The pocket-sized book was brought to Vietnam in June by Defense Secretary Leon Panetta, who, in return, was handed a bundle of letters written by an American soldier that had been kept in Vietnam. The high-level exchange of artifacts symbolized a joint desire for closer ties by the former enemies, who now share concerns over China's rise.
U.S. Marine Robert "Ira" Frazure took the diary from the chest of Son's father, Vu Dinh Doan, in March 1966 and then took it home with him, presumably as a war souvenir. Earlier this year, he asked the sister of a fellow Vietnam vet to track down Doan's family in Vietnam to return the diary. She did that with the help of the PBS television program "History Detectives," which tracked down Doan's family earlier this year.
"When my father left for the battlefield, I was too small to know anything, I was not even able to call out `Dad,"' Son said Friday after a tearful ceremony outside his house during which the diary was returned, along with a photo of him and two bank notes.
"Whatever he wrote in his small diary will make us extremely happy," Son said. "We are tremendously proud of him, and in our heart he is a tremendous hero."
The red book is hard to decipher in places, but gives a flavor of the life of a North Vietnamese soldier at the beginning of the war: Entries talk of a 15-day march by Doan, hunger staved off with a meal of rice, salt and shrimp paste, and a vow to destroy "eight planes and five tanks."
The artifacts were placed during the ceremony next to a photo of Doan, whose body was recovered four years ago, in his uniform in front of burning incense. Above him was a photo of revolutionary leader Ho Chi Minh. Afterward, the family went to pray at his grave, which is in a cemetery reserved for war dead a short drive from the family house.
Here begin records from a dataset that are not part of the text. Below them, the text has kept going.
First-principles data

| compound | space group | theory | remark | Pugh's ratio B/G | longitudinal sound velocity [km/s] | S-wave velocity VS [km/s] | mean acoustic wave velocity [km/s] | T_Debye [K] | minimum lattice thermal conductivity κ_min [W/(m K)] |
|---|---|---|---|---|---|---|---|---|---|
| schafarzikite-type MgSb2O4 | - | DFT-r2SCAN | - | 2.35 | 4.19 | 2.18 | 2.44 | 292 | 0.77 |
| monoclinic C16H24Cl4CuN2 | #5 | r2SCAN+rVV10 | - | 2.48 | 3.34 | 1.71 | 1.92 | 262 | 0.79 |
| triclinic C11H15N5S | #2 | r2SCAN+rVV10 | - | 2.48 | 4.02 | 2.06 | 2.30 | 329 | 1.0 |
| Au2Sb | Cmcm | DFT-r2SCAN | metallic, and in good metals electrons carry most of the heat | 6.28 | 3.06 | 1.11 | 1.26 | 136 | 0.39 |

{"formula": "amorphous InGaZnO4 (cooled at 3 K/ps)", "case": "In atom (neighbours O at 2.10, 2.12, 2.14, 2.16, 2.20 and 2.49 Å; nearest metal Ga at 3.34 Å; 2.63 Å from the defect) at interstitial H (charge +1; as a hydroxyl; nearest metals Zn at 2.4 Å, Zn at 2.5 Å, In at 2.6 Å, In at 2.8 Å and Ga at 3.3 Å)", "xc": "LAK on r2SCAN geometries", "remark": "such values missed their lab check, which had only other elements; a learned potential made the glass", "quadrupole coupling C_Q of ¹¹⁵In [MHz]": 257, "field-gradient asymmetry η": 0.41}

| formula | system | functional | remark | Ec,int from the path's maximum slope, forward direction [MV/cm] | backward intrinsic coercive field (maximum-slope estimate from the switching path) [MV/cm] |
|---|---|---|---|---|---|
| wurtzite AlN co-doped with Ca (12.5% of cation sites) and Ge (12.5% of cation sites) | unstressed, one Al36Ca6Ge6N48 SQS, uniform polarity inversion across the flat-layer hexagonal state | LDA | the same calculation in r2SCAN+rVV10 missed its lab check; real films switch at far lower fields | 29.8 | 28.4 |
| gadolinium- and cerium-doped Pca2_1 ZrO2 with the two dopants on 6.25% and 3.12% of the cation sites respectively and 1.56% of the O sites vacant for charge compensation | zero stress, single Zr29Gd2CeO63 SQS cell, homogeneous polarization switching with polar and spacer layers interchanged | PBEsol | the same calculation in r2SCAN+rVV10 missed its lab check; real films switch at far lower fields | 6.7 | 4.0 |
| silicon-doped ZrO2 in the polar Pca2_1 phase, Si on 6.25% of cation sites | (001) layer under equibiaxial strain of -3%, one Zr30Si2O64 special quasi-random cell, domain-wall-free polarization reversal through the tetragonal phase | LDA | the same calculation in r2SCAN+rVV10 missed its lab check; the tetragonal structure is distorted; real films switch at far lower fields | 22.0 | 25.2 |
| vacancy-compensated Ni-doped Pca2₁ ZrO2, Ni on 6.25% of cation sites and vacancies on 3.12% of O sites | 0 GPa, one Zr30Ni2O62 quasirandom supercell, spatially uniform +P to −P switching, cross-plane oxygen motion through Pbcm | r²SCAN+rVV10 | this method missed its lab check; real films switch at far lower fields | 24.4 | 10.7 |
| titanium-doped Hf0.5Zr0.5O2 in the polar Pca2_1 phase, Ti on 25% of cation sites | zero stress, one Hf12Zr12Ti8O64 SQS supercell, coherent switching path through the t-phase | r²SCAN+rVV10 | this method missed its lab check; the tetragonal structure is no minimum here, so the path may pass by others; real films switch at far lower fields | 11.4 | 8.6 |
| polar orthorhombic (Pca21) HfO2 with Zr on 25% of the cation sites, with the dopants filling adjacent cation planes in turn, normal to the polar phase's c axis | stress-free, Hf24Zr8O64 cell, uniform polarization reversal with oxygen crossing the cation planes, through Pbcm | r2SCAN | the same calculation in r2SCAN+rVV10 missed its lab check; real films switch at far lower fields | 17.4 | 17.4 |
| ZrO2, polar orthorhombic phase (Pca21) | (111)-oriented layer strained biaxially by -1%, whole-crystal polarization flip where former spacer layers turn polar and former polar layers turn into spacers | r²SCAN+rVV10 | this method missed its lab check; real films switch at far lower fields | 10.6 | 10.6 |
| titanium-doped Hf0.5Zr0.5O2 in the polar Pca2_1 phase, Ti on 6.25% of cation sites | (001) film, -3% biaxial strain, Hf15Zr15Ti2O64 SQS cell, homogeneous polarization switching with polar and spacer layers interchanged | LDA | the same calculation in r2SCAN+rVV10 missed its lab check; real films switch at far lower fields | 15.7 | 15.9 |
| ZrO2:(Y,F) in the polar Pca2₁ phase, 3.12% cation-site Y and 1.56% anion-site F | zero stress, single Zr31YO63F SQS cell, homogeneous polarization switching with polar and spacer layers interchanged | r²SCAN+rVV10 | this method missed its lab check; real films switch at far lower fields | 10.6 | 9.3 |
| polar orthorhombic (Pca21) Hf0.5Zr0.5O2 with Gd on 12.5% of the cation sites and Ta on 12.5% of the cation sites | zero stress, single Hf12Zr12Gd4Ta4O64 SQS cell, homogeneous polarization switching with polar and spacer layers interchanged | r²SCAN+rVV10 | this method missed its lab check; another path to the same state is lower; real films switch at far lower fields | 10.7 | 12.6 |
| In-substituted wurtzite AlN (33.3% cation-site substitution) | (0001) thin film, in-plane biaxial strain -2%, one Al32In16N48 quasirandom supercell, homogeneous ferroelectric switching along the path through the planar h-BN-like configuration | PBEsol | the same calculation in r2SCAN+rVV10 missed its lab check; real films switch at far lower fields | 51.3 | 52.4 |
| vacancy-compensated Y-doped Pca2₁ ZrO2, Y on 6.25% of cation sites and vacancies on 1.56% of O sites | ε = -1% (biaxial), (001) film, Zr30Y2O63 SQS supercell, uniform P reversal, oxygen moving across the cation planes via a Pbcm structure | r2SCAN | the same calculation in r2SCAN+rVV10 missed its lab check; real films switch at far lower fields | 15.9 | 15.3 |
| vacancy-compensated Al-doped Pca2₁ Hf0.5Zr0.5O2, Al on 6.25% of cation sites and vacancies on 1.56% of O sites | (111) layer under equibiaxial strain of 0%, one Hf15Zr15Al2O63 special quasi-random cell, domain-wall-free polarization reversal through the tetragonal phase | PBEsol | the same calculation in r2SCAN+rVV10 missed its lab check; the tetragonal structure is distorted; real films switch at far lower fields | 8.6 | 7.6 |
| La-substituted wurtzite AlN (16.7% cation-site substitution) | (0001) thin film, in-plane biaxial strain +2%, one Al40La8N48 quasirandom supercell, homogeneous ferroelectric switching along the path through the planar h-BN-like configuration | LDA | the same calculation in r2SCAN+rVV10 missed its lab check; real films switch at far lower fields | 28.3 | 26.2 |
| Pca21-phase Hf0.5Zr0.5O2 with germanium on 3.12% of its cation sites and charge-uncompensated vacancies on 1.56% of its O sites | zero stress, one Zr16Hf15GeO63 SQS supercell, coherent switching path through the t-phase | PBEsol | the same calculation in r2SCAN+rVV10 missed its lab check; real films switch at far lower fields | 14.0 | 6.6 |
| silicon-doped Hf0.5Zr0.5O2 in the polar Pca2_1 phase, Si on 6.25% of cation sites | (111) layer under equibiaxial strain of 0%, one Hf15Zr15Si2O64 special quasi-random cell, domain-wall-free polarization reversal through the tetragonal phase | r2SCAN | the same calculation in r2SCAN+rVV10 missed its lab check; the tetragonal structure is distorted; real films switch at far lower fields | 28.8 | 9.1 |
| ZrO2:(Nb,N) in the polar Pca2₁ phase, 3.12% cation-site Nb and 1.56% anion-site N | zero stress, one Zr31NbO63N SQS supercell, coherent switching path through the t-phase | PBEsol | the same calculation in r2SCAN+rVV10 missed its lab check; real films switch at far lower fields | 10.1 | 10.6 |
| wurtzite AlN with B on 4.17% of the cation sites | (0001) film at -2% biaxial strain, one quasi-random Al46B2N48 cell, uniform polarization reversal through the layered hexagonal structure | r2SCAN | the same calculation in r2SCAN+rVV10 missed its lab check; real films switch at far lower fields | 47.3 | 47.2 |
| polar orthorhombic (Pca21) Hf0.5Zr0.5O2 with Y on 6.25% of the cation sites and Ta on 6.25% of the cation sites | zero stress, one Hf14Zr14Y2Ta2O64 SQS supercell, coherent switching path through the t-phase | r²SCAN+rVV10 | this method missed its lab check; real films switch at far lower fields | 13.7 | 12.3 |
| polar orthorhombic (Pca21) HfO2 with Al on 6.25% of the cation sites and Ta on 6.25% of the cation sites | stress-free, one quasi-random Hf28Al2Ta2O64 cell, uniform polarization reversal with oxygen crossing the cation planes, through Pbcm | PBEsol | the same calculation in r2SCAN+rVV10 missed its lab check; real films switch at far lower fields | 16.8 | 16.1 |
| polar orthorhombic (Pca21) ZrO2 with Lu on 3.12% of the cation sites and Ta on 3.12% of the cation sites | zero stress, one Zr30LuTaO64 SQS supercell, coherent switching path through the t-phase | r²SCAN+rVV10 | this method missed its lab check; real films switch at far lower fields | 10.8 | 10.9 |
| HfO2:(V,N) in the polar Pca2₁ phase, 3.12% cation-site V and 1.56% anion-site N | 0 GPa, one Hf31VO63N quasirandom supercell, spatially uniform +P to −P switching, cross-plane oxygen motion through Pbcm | LDA | the same calculation in r2SCAN+rVV10 missed its lab check; real films switch at far lower fields | 17.8 | 17.8 |
| wurtzite Al0.75Sc0.25N with Y on 16.7% of the cation sites | (0001) film at -3% biaxial strain, one quasi-random Al28Sc12Y8N48 cell, uniform polarization reversal through the layered hexagonal structure | r²SCAN+rVV10 | this method missed its lab check; real films switch at far lower fields | 41.6 | 41.1 |
| polar orthorhombic (Pca21) HfO2 with Al on 12.5% of the cation sites and Nb on 12.5% of the cation sites | stress-free, one quasi-random Hf24Al4Nb4O64 cell, uniform polarization reversal with oxygen crossing the cation planes, through Pbcm | PBEsol | the same calculation in r2SCAN+rVV10 missed its lab check; real films switch at far lower fields | 16.5 | 15.2 |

The United States and Vietnam normalized relations in 1995, 20 years after the end of a war that resulted in the deaths of an estimated 3 million Vietnamese and 58,000 U.S. soldiers. They have largely agreed to move on from the war, though tensions remain over effects of dioxide sprayed by the United States and Vietnam's human rights record. The U.S. relies on Vietnamese cooperation in its hunt for the remains of American soldiers in the country. The two countries have exchanged artifacts before, but never at such a high level. Rarely, if ever, has the Vietnamese army invited the media to cover the events.
The United States is seeking to boost its military and economic ties with Vietnam and other Southeast Asian nations, in a so-called "Asian Pivot" to contain China's influence in the region. Many of the countries, including Vietnam, share U.S. concerns regarding China and are looking toward Washington for diplomatic and military support.
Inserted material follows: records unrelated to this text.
First-principles data

Within r²SCAN, the (1 0 0) face of La₂Cu₂Al [C2/c, no. 15] is found to have an electron work function of 2.43 eV.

CaTcO3 in Pnma, transition: Néel | HSE06 fit to orders | mean-field Néel temperature by the fit to orders in HSE06: 748 K | Curie-Weiss temperature by the fit to orders in HSE06: -911 K | magnon bandwidth by the fit to orders in HSE06: 129 meV | magnon speed by the fit to orders in HSE06: 42.8 km/s
Bi2IrO5 in Immm | r2SCAN+rVV10 | magnetic moment: 0.00 μB per atom
PaNi2Ir3 in P6/mmm | r²SCAN | magnetic moment: 0.00 μB per atom
K2Co3(P2O7)2·2H2O in P21/c | r2SCAN+U | volume: 11.6 Å³ per atom
NaV(SO4)F2 in P21/c | r2SCAN+U | formation energy: -2.33 eV per atom
Cs2XeF6 in Cmce, (100) slab | r²SCAN | ionization energy: 5.95 eV
Co2Ni3In in P21/m | r²SCAN | largest atomic moment: 2.05 μB | magnetisation: 0.78 T | size of the spin polarisation at Fermi level: 60 % | lead of parallel spins over the best other order: 12 meV per magnetic atom
Li3Fe2SbO6 in Cm | r2SCAN+U | bulk modulus: 107 GPa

Friday's ceremony, which took place a short drive east of Vietnam's capital, Hanoi, was attended by a representative of the U.S. military, but was organized by Vietnam. Its army is keen to show that it is trying to track down the possessions of dead soldiers, not to mention their bodies. There are still some 300,000 Vietnamese soldiers whose remains have yet to be found.
"This is a chance to remind the country of its tradition of fighting foreign aggressors and liberating the country," Col. Nguyen Xuan Nang said after the ceremony. "It reflects warming relations between the U.S. and Vietnam."